Transcribe exactly everything in the data below from the line containing "Bi2Sb2SeTe4S, sheet by" down to the line containing "In2SSe [R3m, No.", both lines included and nothing further.

__Task data__
━━━━━━━━━━━━━━━━━━━━
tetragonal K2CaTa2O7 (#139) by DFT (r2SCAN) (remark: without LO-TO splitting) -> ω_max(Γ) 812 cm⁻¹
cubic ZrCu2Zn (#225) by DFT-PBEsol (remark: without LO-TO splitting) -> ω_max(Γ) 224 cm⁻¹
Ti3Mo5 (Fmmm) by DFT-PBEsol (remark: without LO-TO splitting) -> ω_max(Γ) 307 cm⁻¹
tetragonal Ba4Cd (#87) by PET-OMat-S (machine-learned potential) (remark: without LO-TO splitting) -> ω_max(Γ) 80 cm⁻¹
━━━━━━━━━━━━━━━━━━━━
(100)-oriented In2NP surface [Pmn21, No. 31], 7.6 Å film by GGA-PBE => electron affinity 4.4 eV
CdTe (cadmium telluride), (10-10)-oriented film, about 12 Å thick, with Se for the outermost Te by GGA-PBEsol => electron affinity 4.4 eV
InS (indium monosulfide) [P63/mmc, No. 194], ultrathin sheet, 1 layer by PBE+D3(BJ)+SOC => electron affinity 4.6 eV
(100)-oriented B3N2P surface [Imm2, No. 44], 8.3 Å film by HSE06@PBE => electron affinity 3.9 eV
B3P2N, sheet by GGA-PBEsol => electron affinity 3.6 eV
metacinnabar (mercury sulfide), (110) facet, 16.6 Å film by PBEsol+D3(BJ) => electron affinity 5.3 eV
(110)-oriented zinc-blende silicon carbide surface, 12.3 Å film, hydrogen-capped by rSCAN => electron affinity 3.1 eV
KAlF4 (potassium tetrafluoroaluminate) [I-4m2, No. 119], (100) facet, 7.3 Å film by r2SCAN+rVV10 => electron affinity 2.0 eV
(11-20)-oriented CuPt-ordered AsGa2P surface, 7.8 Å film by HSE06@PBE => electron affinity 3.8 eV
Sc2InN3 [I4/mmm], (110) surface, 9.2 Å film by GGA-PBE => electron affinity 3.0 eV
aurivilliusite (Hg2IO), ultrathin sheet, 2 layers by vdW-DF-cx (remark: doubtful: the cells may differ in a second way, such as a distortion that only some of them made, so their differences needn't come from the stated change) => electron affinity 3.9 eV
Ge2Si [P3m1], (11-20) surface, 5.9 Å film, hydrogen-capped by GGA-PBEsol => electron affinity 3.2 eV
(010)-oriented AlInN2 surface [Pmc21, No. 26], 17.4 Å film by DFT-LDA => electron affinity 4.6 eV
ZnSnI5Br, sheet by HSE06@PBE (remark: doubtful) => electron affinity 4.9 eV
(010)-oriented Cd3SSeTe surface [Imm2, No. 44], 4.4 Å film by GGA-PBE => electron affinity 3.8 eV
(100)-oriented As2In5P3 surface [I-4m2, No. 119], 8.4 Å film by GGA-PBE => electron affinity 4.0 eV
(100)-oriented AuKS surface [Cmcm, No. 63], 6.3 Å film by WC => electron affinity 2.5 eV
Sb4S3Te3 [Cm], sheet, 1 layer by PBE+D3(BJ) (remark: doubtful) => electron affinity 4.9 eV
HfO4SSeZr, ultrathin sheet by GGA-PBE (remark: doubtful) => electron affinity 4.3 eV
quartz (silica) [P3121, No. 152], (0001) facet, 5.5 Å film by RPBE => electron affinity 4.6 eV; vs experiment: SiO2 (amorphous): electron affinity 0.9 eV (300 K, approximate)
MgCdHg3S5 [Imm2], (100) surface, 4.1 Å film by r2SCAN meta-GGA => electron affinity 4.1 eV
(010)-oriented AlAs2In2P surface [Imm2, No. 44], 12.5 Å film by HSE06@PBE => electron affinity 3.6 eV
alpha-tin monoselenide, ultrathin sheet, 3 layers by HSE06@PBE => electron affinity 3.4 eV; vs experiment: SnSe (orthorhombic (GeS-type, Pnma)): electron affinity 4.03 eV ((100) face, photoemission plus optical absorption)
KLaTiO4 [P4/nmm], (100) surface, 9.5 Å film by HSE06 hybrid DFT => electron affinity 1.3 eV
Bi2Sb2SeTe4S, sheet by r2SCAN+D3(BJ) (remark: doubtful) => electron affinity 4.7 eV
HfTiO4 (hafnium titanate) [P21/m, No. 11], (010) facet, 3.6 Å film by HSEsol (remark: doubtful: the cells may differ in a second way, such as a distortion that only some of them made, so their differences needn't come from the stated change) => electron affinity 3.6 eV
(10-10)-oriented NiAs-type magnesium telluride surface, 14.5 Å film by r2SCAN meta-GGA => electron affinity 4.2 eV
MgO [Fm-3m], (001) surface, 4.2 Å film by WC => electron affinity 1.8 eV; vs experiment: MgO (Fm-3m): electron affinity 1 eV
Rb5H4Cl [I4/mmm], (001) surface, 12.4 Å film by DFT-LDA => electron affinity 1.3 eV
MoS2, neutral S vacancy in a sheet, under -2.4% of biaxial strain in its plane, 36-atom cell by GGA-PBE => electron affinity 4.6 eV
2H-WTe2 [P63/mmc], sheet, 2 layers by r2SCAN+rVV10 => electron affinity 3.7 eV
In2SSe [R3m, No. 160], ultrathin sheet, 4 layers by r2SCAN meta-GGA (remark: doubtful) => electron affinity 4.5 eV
━━━━━━━━━━━━━━━━━━━━
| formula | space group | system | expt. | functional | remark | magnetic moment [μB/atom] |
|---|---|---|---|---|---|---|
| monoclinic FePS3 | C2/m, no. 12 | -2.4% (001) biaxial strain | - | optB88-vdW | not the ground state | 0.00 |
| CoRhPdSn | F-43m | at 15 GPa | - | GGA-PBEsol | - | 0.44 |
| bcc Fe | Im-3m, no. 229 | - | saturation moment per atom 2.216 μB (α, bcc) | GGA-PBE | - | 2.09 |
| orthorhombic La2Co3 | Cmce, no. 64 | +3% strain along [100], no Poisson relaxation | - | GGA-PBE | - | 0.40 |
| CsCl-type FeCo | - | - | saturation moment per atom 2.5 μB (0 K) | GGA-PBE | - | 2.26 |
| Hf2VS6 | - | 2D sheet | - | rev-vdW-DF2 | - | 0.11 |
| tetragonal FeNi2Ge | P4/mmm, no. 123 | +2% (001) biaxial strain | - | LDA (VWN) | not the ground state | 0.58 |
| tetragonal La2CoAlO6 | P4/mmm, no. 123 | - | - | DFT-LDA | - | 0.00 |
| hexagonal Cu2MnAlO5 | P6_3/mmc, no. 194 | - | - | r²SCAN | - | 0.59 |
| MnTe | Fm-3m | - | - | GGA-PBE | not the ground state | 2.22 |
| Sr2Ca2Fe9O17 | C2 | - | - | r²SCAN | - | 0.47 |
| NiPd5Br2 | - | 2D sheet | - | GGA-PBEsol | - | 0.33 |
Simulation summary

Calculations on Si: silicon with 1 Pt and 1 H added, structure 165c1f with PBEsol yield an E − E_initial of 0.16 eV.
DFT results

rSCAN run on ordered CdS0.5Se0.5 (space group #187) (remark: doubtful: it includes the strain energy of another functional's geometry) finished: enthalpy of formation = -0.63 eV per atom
━━━━━━━━━━━━━━━━━━━━
__Response below__
Bi2Sb2SeTe4S, sheet by r2SCAN+D3(BJ) (remark: doubtful) => electron affinity 4.7 eV
HfTiO4 (hafnium titanate) [P21/m, No. 11], (010) facet, 3.6 Å film by HSEsol (remark: doubtful: the cells may differ in a second way, such as a distortion that only some of them made, so their differences needn't come from the stated change) => electron affinity 3.6 eV
(10-10)-oriented NiAs-type magnesium telluride surface, 14.5 Å film by r2SCAN meta-GGA => electron affinity 4.2 eV
MgO [Fm-3m], (001) surface, 4.2 Å film by WC => electron affinity 1.8 eV; vs experiment: MgO (Fm-3m): electron affinity 1 eV
Rb5H4Cl [I4/mmm], (001) surface, 12.4 Å film by DFT-LDA => electron affinity 1.3 eV
MoS2, neutral S vacancy in a sheet, under -2.4% of biaxial strain in its plane, 36-atom cell by GGA-PBE => electron affinity 4.6 eV
2H-WTe2 [P63/mmc], sheet, 2 layers by r2SCAN+rVV10 => electron affinity 3.7 eV
In2SSe [R3m, No. 160], ultrathin sheet, 4 layers by r2SCAN meta-GGA (remark: doubtful) => electron affinity 4.5 eV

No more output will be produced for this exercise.